Why make it anything more than that? Ansel had his style of photography which required the best controls he could apply to achieve the final result. He was nice enough to share his thoughts with anyone who wanted to know HOW he achieved his end results. If the Zone System really bothers you - don't read his book. In fact, don't read any photo books.

 

If you feel the Zone System is constraining - then ignore it. Weston didn't use a meter and just gave the film the exposure and development he felt were correct for his vision of the final print - looks to me like that approach worked okay for him. If you don't want to use a light meter that's okay too. Sunny 16 yourself to the end result you want.

 

But, why all the rancor and bitterness directed at Adams? I don't get it ... he never said his way was the only way - just that it was A way that could be used by anyone to achieve a good technical result. It is merely an aid for the photographer who chooses to use it to achieve a certain level of technical proficiency - that's it. YOU SUPPLY THE CREATIVITY.

 

I was classically trained by people who were of the photoscience vein - Stroebel, Zakia, Todd, Shoemaker, etc. They were equally adamant that you had to know how to totally control the process before you could make quality photographs.

 

In someways their approach was equally as constraining as you spent hours with densitometers measuring, plotting, calculating, etc.

 

I've seen the totally opposite approach at the University of New Mexico where little if any technique and craftsmanship are taught so students waste an inordinate amount of time "discovering" how photography works through innumerable easily avoided mistakes. I would find that EQUALLY as constraining and far more frustrating.

 

And then, there are people like Joel Witkin who just makes it up as he goes along ....

 

It's just photography. It has no rules. The only thing you do is spend time and money. Use them however you want.

Link to comment
Share on other sites

Living in Yosemite Valley year-round, I visit the Ansel Adams Gallery every week for one reason or another. One thing that I have found is that a lot of the photographs taken by Ansel were made "better" in the darkroom. (Sort of "the nature of the beast" at that time with photographic equipment & film") What I concentrate on, when viewing his - and others - photographs, is the perspective and WHY he chose a particular spot to take the photo from.
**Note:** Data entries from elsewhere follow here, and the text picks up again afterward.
Mo 8.909 5.894 3.886
Mo 2.224 2.255 5.162
Mo 6.68 2.255 5.162
Mo 6.68 4.984 5.162
Mo 11.136 4.984 5.162
Mo 6.681 7.713 5.161
Mo 11.136 7.712 5.163
Mo 4.451 1.344 6.447
Mo 8.909 1.344 6.447
Mo 4.452 4.073 6.448
Mo 8.909 4.073 6.447
Mo 4.453 6.802 6.447
Mo 8.908 6.801 6.448
Mo 2.225 0.434 7.735
Mo 6.68 0.431 7.736
Mo 2.225 3.162 7.734
Mo 6.681 3.159 7.734
Mo 6.681 5.893 7.729
Mo 11.136 5.89 7.737
Mo 4.45 2.25 9.009
Mo 8.907 2.25 9.009
Mo 4.449 4.982 9.009
Mo 8.909 4.983 9.009
Mo 4.452 7.709 9.011
Mo 8.906 7.709 9.011
Mo 2.222 1.321 10.295
Mo 6.678 1.313 10.295
Mo 2.222 4.047 10.298
Mo 6.677 4.053 10.271
Mo 6.677 6.782 10.288
Mo 11.133 6.779 10.298
Mo 4.437 0.415 11.548
Mo 8.915 0.414 11.547
Mo 4.456 3.146 11.534
Mo 8.896 3.147 11.535
Mo 4.446 5.88 11.541
Mo 8.906 5.88 11.541
Mo 6.676 2.155 12.824
Mo 2.217 2.196 12.908
Mo 6.673 4.938 12.86
Mo 11.13 4.932 12.904
Mo 11.13 7.644 12.914
Mo 6.674 7.652 12.915
Mo 4.401 3.076 14.23
Mo 8.947 3.076 14.232
Mo 4.44 0.356 14.267
Mo 8.908 0.356 14.266
Mo 4.439 5.831 14.253
Mo 8.91 5.83 14.252
Mo 6.674 3.819 15.216
Mo 6.676 1.242 15.513
Mo 2.22 1.286 15.533
Mo 2.22 4.041 15.541
Mo 11.132 6.728 15.548
Mo 6.676 6.731 15.555
Mo 4.441 2.229 16.795
Mo 8.914 2.228 16.794
N 6.679 4.943 16.802
Mo 4.498 4.967 16.81
Mo 8.859 4.967 16.809
Mo 4.446 7.702 16.842
Mo 8.911 7.702 16.841
Mo 6.678 0.441 18.106
Mo 2.222 0.486 18.12
Mo 2.223 3.185 18.091
Mo 6.679 3.188 18.073
Mo 11.135 5.878 18.099
Mo 6.68 6.092 18.372
Mo 4.462 1.377 19.396
Mo 8.898 1.377 19.396
Mo 4.447 4.093 19.414
Mo 8.911 4.093 19.414
Mo 4.424 6.836 19.432
Mo 8.936 6.836 19.433
Mo 2.224 2.283 20.694
Mo 6.68 2.273 20.688
Mo 6.681 4.994 20.739
Mo 11.136 4.998 20.698
Mo 11.136 7.731 20.697
Mo 6.679 7.785 20.765
Mo 4.46 0.458 21.981
Mo 8.9 0.458 21.981
Mo 4.452 3.175 21.978
Mo 8.911 3.175 21.978
Mo 4.448 5.911 21.986
Mo 8.913 5.91 21.986
Mo 2.227 1.387 23.28
Mo 6.683 1.375 23.266
Mo 6.682 4.098 23.268
Mo 11.139 4.102 23.259
Mo 6.683 6.836 23.273
Mo 11.138 6.831 23.264

A periodic cell (119 Mo and 1 N atoms), relaxed in r2SCAN with the first 18 atoms held:
120
Lattice="8.9117 0 0 4.4559 8.186 0 0 0 25.8702" pbc="T T T"
Mo 2.228 0.467 0
Mo 6.684 0.467 0
Mo 2.228 3.196 0
Mo 6.684 3.196 0
Mo 6.684 5.924 0
Mo 11.14 5.924 0
Mo 4.456 2.271 1.358
Mo 8.912 2.271 1.358
Mo 4.456 5 1.358
Mo 8.912 5 1.358
Mo 4.456 7.728 1.358
Mo 8.912 7.728 1.358
Mo 4.456 2.271 24.513
Mo 8.912 2.271 24.513
Mo 4.456 5 24.513
Mo 8.912 5 24.513
Mo 4.456 7.728 24.513
Mo 8.912 7.728 24.513
Mo 2.23 1.357 2.615
Mo 6.688 1.358 2.615
Mo 2.229 4.086 2.616
Mo 6.687 4.086 2.616
Mo 6.687 6.814 2.615
Mo 11.141 6.814 2.614
Mo 4.46 0.421 3.904
Mo 8.916 0.417 3.904
Mo 4.462 3.149 3.902
Mo 8.915 3.152 3.903
Mo 4.46 5.877 3.901
Mo 8.915 5.879 3.904
Mo 2.233 2.235 5.182
Mo 6.69 2.231 5.184
Mo 6.687 4.962 5.191
Mo 11.149 4.965 5.181
Mo 6.69 7.69 5.187
Mo 11.145 7.692 5.184
Mo 4.468 1.312 6.482
Mo 8.922 1.32 6.468
Mo 4.47 4.042 6.484
Mo 8.915 4.039 6.485
Mo 4.466 6.779 6.484
Mo 8.922 6.767 6.479
Mo 2.246 0.398 7.764
Mo 6.693 0.4 7.769
Mo 2.238 3.128 7.757
Mo 6.695 3.116 7.783
Mo 11.145 5.846 7.755
Mo 6.7 5.856 7.769
Mo 4.461 2.207 9.05
Mo 8.946 2.181 9.043
Mo 4.468 4.94 9.034
Mo 4.46 7.667 9.047
Mo 8.913 4.926 9.074
Mo 8.931 7.669 9.052
Mo 2.239 1.282 10.317
Mo 2.218 4.002 10.323
Mo 6.694 4.007 10.332
Mo 11.156 6.71 10.292
Mo 6.655 6.765 10.328
Mo 6.758 1.242 10.404
Mo 4.444 0.367 11.582
Mo 8.897 2.928 11.63
Mo 4.458 3.156 11.566
Mo 8.908 5.807 11.59
Mo 4.447 5.854 11.551
N 7.89 1.092 12.159
Mo 11.13 7.71 12.846
Mo 2.277 2.27 12.9
Mo 6.663 5.029 12.92
Mo 11.117 4.977 12.897
Mo 6.666 7.749 12.912
Mo 6.541 2.367 13.042
Mo 8.872 0.607 14.013
Mo 4.441 0.55 14.284
Mo 4.395 3.294 14.313
Mo 8.909 3.362 14.292
Mo 4.431 6.019 14.268
Mo 8.887 6.052 14.279
Mo 2.182 1.442 15.52
Mo 6.67 1.441 15.545
Mo 6.656 4.187 15.549
Mo 11.121 4.171 15.536
Mo 6.635 6.918 15.505
Mo 11.14 6.909 15.496
Mo 8.893 2.336 16.773
Mo 4.436 2.354 16.824
Mo 4.434 5.09 16.827
Mo 8.891 5.103 16.816
Mo 4.44 7.816 16.788
Mo 8.892 7.817 16.81
Mo 2.209 0.523 18.086
Mo 6.67 0.517 18.092
Mo 2.206 3.249 18.101
Mo 6.671 3.252 18.1
Mo 6.664 5.986 18.095
Mo 11.123 5.98 18.097
Mo 4.442 1.415 19.392
Mo 8.897 1.415 19.387
Mo 4.442 4.146 19.39
Mo 8.897 4.138 19.381
Mo 4.44 6.879 19.387
Mo 8.898 6.876 19.393
Mo 2.215 2.31 20.681
Mo 6.673 2.309 20.68
Mo 6.672 5.042 20.681
Mo 11.129 5.042 20.681
Mo 6.672 7.768 20.68
Mo 11.128 7.767 20.679
Mo 4.448 0.475 21.965
Mo 8.904 0.475 21.961
Mo 4.448 3.203 21.966
Mo 8.905 3.204 21.963
Mo 4.447 5.931 21.964
Mo 8.903 5.929 21.962
Mo 2.224 1.386 23.253
Mo 6.681 1.387 23.253
Mo 6.68 4.115 23.254
Mo 11.136 4.114 23.254
Mo 6.68 6.844 23.254
Mo 11.136 6.844 23.255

He DID spend a LOT of time taking each photograph, generally, and we can learn from that. Why wait for the lighting to be just right? ; why take the photo from THAT angle? ; what does the photo that you see through the lens tell you that makes you want to take THAT particular shot?

 

Another good book that explores the WHY of taking particular shots is Galen Rowell's "The Inner Game of Outdoor Photography".

Link to comment
Share on other sites

The Zone System is a good discipline, like practising scales and arpeggios on the piano. But in its most exact form it is only really applicable to landscape and still-life photography. But in the final analysis there is more to a really outstanding photograph than the precision of its tonal rendering.
Link to comment
Share on other sites

Well, I read "The Negative" at least twice, got myself a spot meter and must confess the zone system didn't become a part of my life. It should, when I start using my LF gear for landscapes or similar, but at the moment I'm just machineguning a pair of dwarf-hamsters with a DSLR.

As I understood the ZS is just intended to be a way to get a easy printable neg without being very experienced, darkroom wizard or oldschool drumscanner-operator.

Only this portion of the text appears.